▶ **THE TASK**:
According to the excerpt on checking fuel mixtures with the choke, what is a sure indicator of an already rich mixture?

One way of telling how
the mixtures are, without putting it on a rolling road is to introduce a little
choke at varying engine loads, and see how it responds. To See: 1, If the
performance stays the same 2, it it floods/loses power. 3, of if a power
response is apparent. This should indicate any weak mixture areas quite well,
and a richer needle should be selected. If giving choke makes no difference
then you could go slightly weaker on the needles to optimize, but only one
stage would be advisable. If giving choke worsens things, then this is a sure
indicator of an already rich mixture that should be dealt with. Also be aware
you may get different results at different engine rpm's load and choke
settings, all data is quite relevant to getting a good idea of what's happening
(who needs expensive equipment?).
If you find that you or
your engineer are having some problem getting both low HC's and Low CO's this
is likely to be a sign of worn cam lobe[s] (normally affecting only one or two
cylinders so enriching or weakening 4/8 Cyl's at once would cause the 7/8 good
cylinders to run weak/rich (depending on which way you adjusted to
compensate)), or a problem with you ignition Spark Intensity or Timing
(including correct advance systems) (see relevant section).

▶ **RAW DATA**:
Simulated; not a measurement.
{"material": "amorphous Si₆₀Al₂₅B₁₅ oxynitride with 42% N", "nominal_atomic_percent": {"Al": 10.05, "B": 6.03, "N": 25.12, "O": 34.68, "Si": 24.12}, "how_its_cells_were_made": "The learned potential PET-MAD-S 1.6 cooled 6 melts of about 100 atoms (starting temperature 4000 to 4400 K) at 110 to 120 K/ps, with its pressure corrected to DFT's, to 45% of their starting temperature, and then to 300 K in a few ps. VASP, in r²SCAN+rVV10 without spin, then relaxed each glass's atoms and volume at 0 K. Springs kept the hot anions from pairing. So fast a quench leaves more disorder than a real glass has, and the composition may really crystallise or unmix.", "cell": "Number 6 of 6. One cell's values scatter about the glass's.", "atoms_in_the_cell": {"Al": 10, "B": 6, "N": 24, "O": 34, "Si": 23}, "structure": {"method": "A learned potential's quench, last relaxed in r²SCAN+rVV10 by our DFT code.", "cubic_cell_side_angstrom": 10.347, "positions_angstrom": {"Al": [[4.48, 3.47, 3.71], [6.0, 8.22, 8.32], [4.98, 9.0, 5.47], [5.14, 0.48, 7.59], [3.61, 6.86, 6.59], [1.46, 8.27, 8.61], [2.18, 0.95, 9.54], [6.38, 6.1, 0.72], [3.55, 1.22, 4.93], [0.79, 9.18, 2.13]], "B": [[10.06, 7.57, 10.29], [4.45, 2.75, 8.71], [5.71, 2.75, 6.35], [2.85, 9.51, 7.19], [0.56, 5.91, 5.33], [1.25, 5.73, 10.23]], "N": [[5.63, 9.84, 9.1], [6.88, 3.59, 6.33], [3.69, 10.26, 6.32], [5.31, 2.08, 4.97], [8.28, 0.83, 4.95], [6.69, 4.4, 1.17], [4.89, 3.92, 9.45], [0.99, 4.6, 4.87], [10.31, 6.9, 4.53], [6.42, 10.21, 6.34], [0.14, 9.83, 3.76], [4.21, 3.57, 1.86], [0.61, 1.48, 8.73], [4.98, 2.29, 7.47], [2.54, 8.63, 2.36], [6.39, 1.82, 0.45], [6.29, 6.49, 9.2], [7.02, 9.55, 1.4], [1.08, 7.1, 9.92], [9.84, 8.43, 1.1], [5.71, 9.88, 3.97], [8.98, 2.95, 1.23], [8.41, 8.01, 3.45], [9.18, 5.11, 2.51]], "O": [[7.45, 3.33, 3.61], [3.63, 1.87, 9.39], [2.33, 8.22, 6.99], [2.82, 2.9, 4.35], [7.65, 8.05, 7.76], [7.93, 3.02, 8.95], [8.66, 0.54, 7.67], [5.08, 7.87, 6.84], [1.26, 3.83, 2.2], [7.53, 7.03, 1.42], [4.59, 6.02, 0.57], [2.57, 9.8, 8.55], [2.42, 5.08, 0.2], [1.98, 0.32, 0.89], [3.42, 5.17, 6.11], [0.17, 2.22, 3.72], [3.18, 0.7, 3.32], [8.99, 6.96, 9.68], [10.34, 9.19, 8.81], [1.01, 5.98, 6.67], [9.55, 3.19, 6.94], [4.68, 10.16, 1.38], [0.53, 1.16, 5.98], [1.81, 3.25, 7.15], [5.43, 4.79, 4.3], [8.76, 0.7, 10.14], [3.12, 5.95, 2.74], [3.78, 7.69, 4.76], [0.16, 4.89, 0.04], [5.05, 7.77, 2.5], [9.2, 8.94, 5.99], [7.89, 5.66, 4.77], [8.36, 5.35, 7.71], [3.66, 6.36, 8.36]], "Si": [[6.54, 0.77, 4.81], [3.11, 10.19, 2.0], [8.15, 3.76, 7.52], [7.94, 6.66, 8.53], [10.19, 4.17, 1.44], [8.14, 10.11, 6.38], [7.94, 3.94, 2.19], [8.27, 8.38, 1.77], [4.75, 5.61, 9.23], [6.05, 0.13, 0.25], [6.91, 4.38, 4.78], [9.99, 0.93, 4.56], [9.67, 8.52, 4.5], [5.48, 3.32, 0.67], [1.29, 3.38, 3.77], [8.9, 6.33, 3.67], [0.5, 2.25, 7.22], [5.74, 9.23, 2.46], [9.71, 0.32, 8.87], [1.95, 4.62, 6.3], [3.53, 7.49, 3.14], [3.47, 5.05, 1.42], [8.07, 2.18, 10.34]]}}, "density": {"method": "The volume that VASP's r²SCAN+rVV10 gave after the learned potential's quench.", "known_error": "It was 4% from the measured density (root mean square) in 45 oxide glasses and dense films.", "g_per_cm3": 2.79}, "thermal_conductivity": {"method": "Calculated by the harmonic theory of Allen and Feldman, in r²SCAN+rVV10 without spin, by our plane-wave PAW DFT code. That relaxed the cell's atoms again at its volume, to 0.003 eV/Å, and found its force constants by perturbation theory, at 500 eV and Γ. They were interpolated to 4×4×4 wavevectors, with the long-ranged forces of the Born charges. A mode's diffusivity sums its couplings to the others by the heat flux, and we gave that sum's delta function a Gaussian's standard deviation of 1.8 meV, which is four spacings of the lower half of the modes. The modes have Bose–Einstein statistics, and the structure is frozen at every temperature. Anharmonicity, the long free paths of sound waves, any electrons' heat and a film's interfaces are left out.", "known_error": "It usually reads low, and it failed its check on films. For about 55 bulk oxide glasses at room temperature, it gave a median 0.8 of the measured value, and 0.65 to 1.1 for eight in ten. About a quarter of those were measured as diffusivities, which we multiplied by our own heat capacities. For 19 oxide and nitride films the median was 0.8 too, but that range was 0.5 to 1.6, and it predicted the changes between one laboratory's films no better than assuming none. In–Zn and In–Ga–Zn oxides read 0.45 to 0.75, and no oxide of Hf or Zr could be checked. Other temperatures are nearly unchecked, and the cold values can be much lower still, as Si₃N₄'s was at 100 K.", "at_300_k_w_per_m_k": 1.11, "along_x_y_and_z_at_300_k_w_per_m_k": [1.08, 1.14, 1.12], "by_temperature_w_per_m_k": {"100 K": 0.449, "150 K": 0.69, "200 K": 0.871, "250 K": 1.01, "300 K": 1.11, "400 K": 1.25, "500 K": 1.34, "600 K": 1.39}}, "dielectric_response": {"method": "Perturbation theory in r²SCAN+rVV10 by our DFT code, on a shifted 2×2×2 mesh, with the ions' part from the harmonic modes at Γ. One soft mode can dominate that part in a cell.", "known_error": "These weren't themselves checked against measurements. In 356 oxide cells both constants were a median 2% above those of a method in VASP, whose static constant erred by about 25% against measured oxides. That one was 1.6 to 1.8 times too high for five of nine films with much La or Zr, and only 0.4 to 0.6 of the four highest measured constants, those of Nb₂O₅, SrTa₂O₆, LaLuO₃ and a bismuth borate.", "electronic_dielectric_constant": 3.08, "static_dielectric_constant": 6.82, "mean_born_charges_e": {"Al": 2.78, "B": 2.19, "N": -2.18, "O": -1.85, "Si": 3.22}}, "run_times": ["r²SCAN+rVV10 relaxation, perturbation theory with a field and Allen–Feldman sums in our DFT code (97 atoms): 355 s on 16 vCPUs (AMD EPYC)."]}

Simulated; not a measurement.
{"formula": "La2GaAlO6", "space_group": "C2/m", "property": "relaxed structure and formation energy", "method": {"name": "r²SCAN", "program": "dft", "known_error": "On oxides and halides in our tests, it missed measured formation enthalpies by 0.07 eV per atom and volumes by 1% on average. Its competing phases and elements may have used any of our builds. Put on one zero, their energies agreed within 0.13 meV per atom in nine of ten, but about one magnetic run in fifty ended in another state."}, "notes": ["The hull is built from a list of measured and predicted phases of these elements, in the same method. Most of those were relaxed by a learned potential and then loosely by DFT, which in a few left the potential's cell as it was.", "A label such as O1 counts that element's sites, in the structure's order.", "Our list of phases has no other structure of this formula, so none was compared.", "The gap in r²SCAN is typically 20 to 30% too narrow, by our tests."], "values": {"formation_energy_eV_per_atom": -3.287, "energy_above_hull_meV_per_atom": 4, "cohesive_energy_eV_per_atom": 6.42, "band_gap_eV": 4.39, "gap_is_direct": false, "least_direct_gap_eV": 4.51, "density_g_per_cm3": 6.89, "volume_Å3_per_atom": 11.34, "magnetic_order": "none", "dimensions_of_bonding": 3, "is_polar": false, "nearest_neighbours_Å": {"Al–O": 1.9, "Ga–O": 1.97, "La–O": 2.43}, "neighbours": {"La": "12 O at 2.43 to 3.03 Å [LaO₁₂ cuboctahedron]", "Ga": "6 O at 1.97 Å [GaO₆ octahedron]", "Al": "6 O (4 at 1.90 and 2 at 1.91 Å) [AlO₆ octahedron]", "O1": "1 Al at 1.91 Å, 1 Ga at 1.97 Å (Al–O–Ga 161°) and 4 La (1 at 2.43, 2 at 2.73 and 1 at 3.03 Å)", "O2": "1 Al at 1.90 Å, 1 Ga at 1.97 Å (Al–O–Ga 166°) and 4 La (2 at 2.55, 1 at 2.89 and 1 at 2.90 Å)"}, "shortest_distances_of_other_pairs_Å": {"La–Al": 3.32, "La–Ga": 3.32, "La–La": 3.83, "Ga–Al": 3.83}, "lowest_mixture_of_other_formulas": [{"formula": "LaAlO3", "space_group": "R-3c", "share_of_atoms": 0.5, "formation_energy_eV_per_atom": -3.617, "structure_is_from": "the Materials Project"}, {"formula": "LaGaO3", "space_group": "Pnma", "share_of_atoms": 0.5, "formation_energy_eV_per_atom": -2.966, "structure_is_from": "the Materials Project"}], "energy_above_that_mixture_meV_per_atom": 4}, "structure": {"cell": {"a": 9.402, "b": 5.424, "c": 5.46, "beta": 125.44}, "sites": [["La", "4i", 0.2499, 0, 0.747], ["Ga", "2a", 0, 0, 0], ["Al", "2d", 0, 0.5, 0.5], ["O", "4i", 0.2546, 0, 0.1967], ["O", "8j", 0.0304, 0.2542, 0.2853]], "relaxed_in": "r²SCAN", "before_relaxation": {"source": "a calculated one from the Alexandria database", "space_group": "P2_1/c", "cell": {"a": 5.506, "b": 5.47, "c": 9.493, "beta": 125.36}, "sites": [["La", "4e", 0.2549, 0.0133, 0.7502], ["Ga", "2a", 0, 0, 0], ["Al", "2d", 0.5, 0, 0.5], ["O", "4e", 0.1892, 0.0059, 0.2552], ["O", "4e", 0.2751, 0.7295, 0.0352], ["O", "4e", 0.3063, 0.2386, 0.0354]]}}, "notes_on_the_results": {"notes": ["DFT reaches this structure both by itself and after a learned potential has taken the relaxation's first steps. No distortion of lower symmetry was looked for, except any that an order of spins or orbitals brings, so the crystal may be unstable against one.", "The crystal's relaxation began in space group P2_1/c with 20 atoms in the primitive cell, and ended within 0.03 Å of the higher symmetry of space group C2/m.", "Through its 12 O, La shares faces with 6 La, 4 Ga and 4 Al, and corners with 12 La. Through its 6 O, Ga shares faces with 8 La, and corners with 6 Al. Through its 6 O, Al shares faces with 8 La, and corners with 6 Ga.", "The formation energy is relative to double hcp La, α-Ga, fcc Al and O₂ molecules.", "No moments survive from a start with parallel spins.", "The band gap is indirect, from the zone-boundary point k = (0.5, 0.5, −0.5) to Γ. The least direct gap lies at Γ. Here k is in the reciprocal axes of the conventional cell."]}, "run_times": {"relaxation_and_ground_state": ["The learned potential PET-MAD, first guess at the structure, which DFT may not use (20 atoms): 18 s on 4 vCPUs (AMD EPYC).", "r²SCAN single point, 4 runs: from 9 s (10 atoms, 72 k-points, spin-polarised) to 18 s (20 atoms, 36 k-points, spin-polarised) on 4 vCPUs (AMD EPYC), summing to 56 s.", "r²SCAN single point (20 atoms, 200 k-points): 10 s on 16 vCPUs (AMD EPYC).", "r²SCAN relaxation (20 atoms, 36 k-points, 7 steps): 9 s on 16 vCPUs (AMD EPYC).", "r²SCAN relaxation, 2 runs: 9 s (10 atoms, 72 k-points, 2 steps) and 14 s (20 atoms, 24 k-points, 5 steps) on 4 vCPUs (AMD EPYC).", "r²SCAN single point with band energies, 2 runs (10 atoms, 72 k-points): 7 s (bands at 12 k-points) and 11 s (bands at 151 k-points) on 4 vCPUs (AMD EPYC).", "Together these used 13 vCPU-minutes."]}}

▶ **SOLUTION FOR THIS PROBLEM**:
Giving choke worsens things.